Gradual Domain Adaptation via Normalizing Flows
Shogo Sagawa, Hideitsu Hino
TL;DR
The paper tackles unsupervised domain adaptation under large source–target gaps where gradual self-training is ineffective due to few intermediate domains. It introduces a continuous normalizing flow framework that learns a continuous transformation from the target distribution toward a Gaussian mixture via the source domain, enabling gradual shifts without self-training. The approach combines CNFs with non-parametric log-likelihood estimation, a Gaussian mixture base, and a theoretical bound linking domain transport to target risk; experiments show improved performance and the ability to generate synthetic intermediate domains. This method offers a scalable, theoretically grounded alternative to self-training in challenging domain-shift settings, with practical implications for real-world tasks exhibiting substantial domain gaps.
Abstract
Standard domain adaptation methods do not work well when a large gap exists between the source and target domains. Gradual domain adaptation is one of the approaches used to address the problem. It involves leveraging the intermediate domain, which gradually shifts from the source domain to the target domain.
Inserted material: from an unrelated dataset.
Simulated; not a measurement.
{"formula": "Fe2NiSi", "space_group": "P4/mmm", "property": "magnetic ground state among collinear orders", "method": {"name": "r²SCAN", "program": "dft", "known_error": "On metals of V to Ni other than oxides and halides in our tests, it told rightly whether a magnet has a net moment or is an antiferromagnet in 82 of 96, made strong magnets' net moments 14% too large on average, and gave moments to 13 of 22 that have no magnetic order. Its competing phases and elements may have used any of our builds. Put on one zero, their energies agreed within 0.13 meV per atom in nine of ten, but about one magnetic run in fifty ended in another state."}, "notes": ["The moments are spins alone, and a site's is that within a sphere whose radius is about 0.4 of its atom's shortest bond.", "Moments that are too large can reverse the polarisation's sign, as they do in iron.", "r²SCAN puts the magnetic metals Cr, Fe and Co too low in energy beside many of their compounds, so one that has been made can seem unstable, most of all where that element is among its competing phases.", "In our tests r²SCAN made most magnetic metals' net moments too large, a few by over half. A weak moment can be several times too large, and even a large one may not be real."], "caution": "Some of these results are doubtful; see the notes after them.", "structure": {"cell": {"a": 3.443, "c": 3.781}, "sites": [["Fe", "2e", 0, 0.5, 0.5], ["Ni", "1a", 0, 0, 0], ["Si", "1c", 0.5, 0.5, 0]], "relaxed_in": "r²SCAN", "starting_structure": "a calculated one from the Alexandria database"}, "values": {"magnetic_order": "ferromagnetic", "kind_of_order_is_decided_in_this_method": true, "net_moment_μB_per_formula_unit": 5.14, "magnetisation_T": 1.34, "site_moments_μB": {"Fe": 2.59, "Ni": 0.28, "Si": -0.12}, "spin_polarisation_at_fermi_level_percent": -6, "list_of_orders": [{"order": "parallel spins", "energy_meV_per_magnetic_atom": 0}, {"order": "spins opposed in none of the Fe–Fe pairs at 2.44 Å, none at 3.44 Å and half at 3.78 Å", "energy_meV_per_magnetic_atom": 24}, {"order": "spins opposed in none of the Fe–Fe pairs at 2.44 Å, none at 3.44 Å and all at 3.78 Å", "energy_meV_per_magnetic_atom": 42}, {"order": "spins opposed in half of the Fe–Fe pairs at 2.44 Å, half at 3.44 Å and none at 3.78 Å", "energy_meV_per_magnetic_atom": 196}, {"order": "spins opposed in all of the Fe–Fe pairs at 2.44 Å, none at 3.44 Å and none at 3.78 Å", "energy_meV_per_magnetic_atom": 468}]}, "measured": ["Measured on Fe2NiSi (inverse Heusler, Hg2CuTi type, F-43m): saturation moment per atom 1.025 μB (SQUID magnetometry)."], "ground_state": {"method": "r²SCAN", "program": "dft", "energy_above_hull_meV_per_atom": 51}, "notes_on_the_results": {"notes": ["By their coarse meshes of k-points, the list's energies can be several meV off.", "The polarisation is averaged over about 0.1 eV, and is negative since it favours the minority spin.", "Another structure of this formula, one from the Materials Project in space group F-43m, lies 37 meV per atom below the crystal.", "This is the lowest state found from 11 collinear starts. The list's distances and energies, per Fe, are from rougher runs with fewer k-points, on the structure relaxed from parallel spins. With the two compared states relaxed and with the full k-points, the best other state of short period (spins opposed in none of the pairs at 2.44 Å, none at 3.44 Å and all at 3.78 Å) lies 41 meV per Fe higher. An order that turns over less often, as with two layers up and two down, or unevenly, as with one spin in four, lies closer to parallel spins, at +25 meV per Fe with the full k-points, but isn't counted as the best other state. The list leaves out further states, from +222 up."]}}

In previous work, it is assumed that the number of intermediate domains is large and the distance between adjacent domains is small; hence, the gradual domain adaptation algorithm, involving self-training with unlabeled datasets, is applicable. In practice, however, gradual self-training will fail because the number of intermediate domains is limited and the distance between adjacent domains is large. We propose the use of normalizing flows to deal with this problem while maintaining the framework of unsupervised domain adaptation. The proposed method learns a transformation from the distribution of the target domain to the Gaussian mixture distribution via the source domain. We evaluate our proposed method by experiments using real-world datasets and confirm that it mitigates the above-explained problem and improves the classification performance.